PROBLEM STATEMENT:
Wherever the string "dimensions" turns up in the data, copy the whole line.

_ _ _ _

{"compound": "ThCr2Si2-type LaCo2P2", "space_group": "I4/mmm", "system": "spins alternating (001) planes", "method": "DFT (PBE)", "electronic DOS in a window of about ±0.4 eV centered on the Fermi energy [states/eV per atom]": 0.729, "max. atomic spin moment ms [μ_B]": 0.536, "E − E(FM start) [meV per Co atom]": 4.81, "lab value": "LaCo2P2 (tetragonal, I4/mmm): ordered moment = 0.4 μB (for Co)"}
{"compound": "WMoTe4", "space_group": "Pm", "system": "+1% biaxial strain in the (001) plane", "method": "DFT (LDA)", "electronic DOS in a window of about ±0.4 eV centered on the Fermi energy [states/eV per atom]": 0.348}
{"compound": "Ag12Sn3Sb", "space_group": "Pmm2", "system": "+1.6% uniaxial strain along [001], other dimensions held", "method": "DFT (r2SCAN)", "electronic DOS in a window of about ±0.4 eV centered on the Fermi energy [states/eV per atom]": 0.255, "strain energy [meV atom⁻¹]": 1.617, "uniaxial tensile stress (negative in compression) [GPa]": 1.699}
{"compound": "hexagonal Ta3Al3C5", "space_group": "P63/mmc", "system": "at 5 GPa", "method": "WC", "electronic DOS in a window of about ±0.4 eV centered on the Fermi energy [states/eV per atom]": 0.250}
{"compound": "WMo2ReSe8", "space_group": "Pmm2", "system": "-1% biaxial strain in the (010) plane", "method": "GFN1-xTB (tight binding)", "remark": "doubtful: it relaxed to a cell whose proportions differ from the given one's by over 8%", "electronic DOS in a window of about ±0.4 eV centered on the Fermi energy [states/eV per atom]": 0.246, "strain energy [meV atom⁻¹]": 1.869, "average in-plane stress (σxx + σyy)/2 (tensile > 0) [GPa]": -1.343}
{"compound": "cubic silicon diselenide", "space_group": "Pa-3", "method": "DFT (PBEsol)", "electronic DOS in a window of about ±0.4 eV centered on the Fermi energy [states/eV per atom]": 0.408}
{"compound": "hexagonal WMo2VSe8", "space_group": "P-6m2", "system": "+1.5% biaxial strain in the (0001) plane", "method": "DFT (PBE)", "electronic DOS in a window of about ±0.4 eV centered on the Fermi energy [states/eV per atom]": 0.148, "spin polarisation near the Fermi level [%]": -28.22, "max. atomic spin moment ms [μ_B]": 1.160}
{"compound": "hexagonal Y2Ni12As7", "space_group": "P-6", "system": "+2% biaxial strain in the (0001) plane", "method": "DFT (PBEsol)", "electronic DOS in a window of about ±0.4 eV centered on the Fermi energy [states/eV per atom]": 0.635}
{"compound": "monoclinic Nb2W2Se7Te", "space_group": "Cm", "system": "-3% biaxial strain in the (100) plane", "method": "GFN1-xTB (tight binding)", "electronic DOS in a window of about ±0.4 eV centered on the Fermi energy [states/eV per atom]": 0.581, "strain energy [meV atom⁻¹]": 11.47, "average in-plane stress (σxx + σyy)/2 (tensile > 0) [GPa]": -3.279}
{"compound": "orthorhombic Co3NiSi8", "space_group": "Cmmm", "system": "at 10 GPa", "method": "DFT (PBE)", "electronic DOS in a window of about ±0.4 eV centered on the Fermi energy [states/eV per atom]": 0.241}
{"compound": "Co2Si", "space_group": "Fm-3m", "system": "spins alternating (111) planes", "method": "DFT (r2SCAN)", "remark": "doubtful", "electronic DOS in a window of about ±0.4 eV centered on the Fermi energy [states/eV per atom]": 1.100}
{"compound": "trigonal Hf4S3SeTe4", "space_group": "P3m1", "method": "DFT (PBE)", "electronic DOS in a window of about ±0.4 eV centered on the Fermi energy [states/eV per atom]": 0.191}
{"compound": "PdAu", "space_group": "I4/mmm", "method": "DFT (PBE)", "remark": "doubtful: the average over energy may be far from the value at the Fermi level itself, and can even change the other way", "electronic DOS in a window of about ±0.4 eV centered on the Fermi energy [states/eV per atom]": 0.758}
{"compound": "monoclinic In4Al2N5P", "space_group": "Cm", "system": "+2.4% biaxial strain in the (001) plane", "method": "DFT (PBEsol)", "electronic DOS in a window of about ±0.4 eV centered on the Fermi energy [states/eV per atom]": 0.058, "strain energy [meV atom⁻¹]": 12.47, "average in-plane stress (σxx + σyy)/2 (tensile > 0) [GPa]": 5.510}
{"compound": "trigonal ZrNb2V3N6", "space_group": "P3m1", "system": "-1% uniaxial strain along [0001]", "method": "RPBE", "electronic DOS in a window of about ±0.4 eV centered on the Fermi energy [states/eV per atom]": 0.434, "strain energy [meV atom⁻¹]": 1.693, "uniaxial tensile stress (negative in compression) [GPa]": -5.249}
{"compound": "tetragonal TaWO4", "space_group": "P-421m", "system": "+3% uniaxial strain along [100], other dimensions held", "method": "LAK", "electronic DOS in a window of about ±0.4 eV centered on the Fermi energy [states/eV per atom]": 0.351}
{"compound": "Co4B3", "space_group": "C2/c", "system": "-3% uniaxial strain along [010]", "method": "DFT (PBEsol)", "electronic DOS in a window of about ±0.4 eV centered on the Fermi energy [states/eV per atom]": 0.920, "spin polarisation near the Fermi level [%]": -21.35, "max. atomic spin moment ms [μ_B]": 0.325, "strain energy [meV atom⁻¹]": 6.916, "uniaxial tensile stress (negative in compression) [GPa]": -9.174}
{"compound": "monoclinic Hf2TiN3", "space_group": "C2/c", "method": "rVV10", "electronic DOS in a window of about ±0.4 eV centered on the Fermi energy [states/eV per atom]": 0.382}
{"compound": "orthorhombic dicobalt germanide", "space_group": "Pnma", "system": "+1% biaxial strain in the (010) plane", "method": "vdW-DF2", "electronic DOS in a window of about ±0.4 eV centered on the Fermi energy [states/eV per atom]": 0.999, "spin polarisation near the Fermi level [%]": -26.18, "max. atomic spin moment ms [μ_B]": 0.668}
{"compound": "hexagonal ordered W0.25Mo0.75C", "space_group": "P63/mmc", "system": "+1.2% biaxial strain in the (0001) plane", "method": "DFT (PBEsol)", "electronic DOS in a window of about ±0.4 eV centered on the Fermi energy [states/eV per atom]": 0.351, "strain energy [meV atom⁻¹]": 6.157, "average in-plane stress (σxx + σyy)/2 (tensile > 0) [GPa]": 7.887}
{"compound": "PbSiGe2", "space_group": "P1", "method": "DFT (PBE)", "electronic DOS in a window of about ±0.4 eV centered on the Fermi energy [states/eV per atom]": 0.142}
{"compound": "orthorhombic dicobalt phosphide", "space_group": "Pnma", "method": "DFT (PBE)", "remark": "doubtful", "electronic DOS in a window of about ±0.4 eV centered on the Fermi energy [states/eV per atom]": 0.926}
{"compound": "monoclinic ordered SnS1.25Se0.75", "space_group": "Pm", "system": "on the lattice of W4S5Se3", "method": "PBE+D3(BJ)", "electronic DOS in a window of about ±0.4 eV centered on the Fermi energy [states/eV per atom]": 0.359}
{"compound": "Hf3CN2", "space_group": "C2/m", "method": "AM05", "electronic DOS in a window of about ±0.4 eV centered on the Fermi energy [states/eV per atom]": 0.248}
{"compound": "Nb3WO8", "space_group": "P2/m", "method": "SCAN", "electronic DOS in a window of about ±0.4 eV centered on the Fermi energy [states/eV per atom]": 0.409}
{"compound": "orthorhombic LiSr2InSb2", "space_group": "Pmn21", "system": "+2.25% shear strain between [010] and [001]", "method": "DFT (PBE)", "electronic DOS in a window of about ±0.4 eV centered on the Fermi energy [states/eV per atom]": 0.306, "strain energy [meV atom⁻¹]": 0.677, "shear stress component [GPa]": 0.310}
{"compound": "orthorhombic CuGe2N3", "space_group": "Cmc21", "method": "revPBE+D3(BJ)", "electronic DOS in a window of about ±0.4 eV centered on the Fermi energy [states/eV per atom]": 0.049}
{"compound": "rhombohedral Ti4Co7Ge3Si3", "space_group": "R3m", "system": "at 2 GPa", "method": "DFT (r2SCAN)", "electronic DOS in a window of about ±0.4 eV centered on the Fermi energy [states/eV per atom]": 0.713}
{"compound": "orthorhombic BaCu2S3", "space_group": "Cmcm", "system": "on the lattice of BaFe2S3", "method": "DFT (PBEsol)", "electronic DOS in a window of about ±0.4 eV centered on the Fermi energy [states/eV per atom]": 0.683}
{"compound": "YZr2Ni3Al3", "space_group": "Imm2", "method": "DFT (LDA)", "electronic DOS in a window of about ±0.4 eV centered on the Fermi energy [states/eV per atom]": 0.594}
{"compound": "tetragonal Mn3PtO", "space_group": "P-4m2", "method": "DFT (r2SCAN)", "electronic DOS in a window of about ±0.4 eV centered on the Fermi energy [states/eV per atom]": 0.384, "max. atomic spin moment ms [μ_B]": 4.092}
{"compound": "monoclinic RuCo2NiSi8", "space_group": "P2/m", "system": "-3.6% biaxial strain in the (100) plane", "method": "DFT (PBEsol)", "electronic DOS in a window of about ±0.4 eV centered on the Fermi energy [states/eV per atom]": 0.354}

_ _ _ _

WRITTEN SOLUTION:
{"compound": "Ag12Sn3Sb", "space_group": "Pmm2", "system": "+1.6% uniaxial strain along [001], other dimensions held", "method": "DFT (r2SCAN)", "electronic DOS in a window of about ±0.4 eV centered on the Fermi energy [states/eV per atom]": 0.255, "strain energy [meV atom⁻¹]": 1.617, "uniaxial tensile stress (negative in compression) [GPa]": 1.699}
{"compound": "tetragonal TaWO4", "space_group": "P-421m", "system": "+3% uniaxial strain along [100], other dimensions held", "method": "LAK", "electronic DOS in a window of about ±0.4 eV centered on the Fermi energy [states/eV per atom]": 0.351}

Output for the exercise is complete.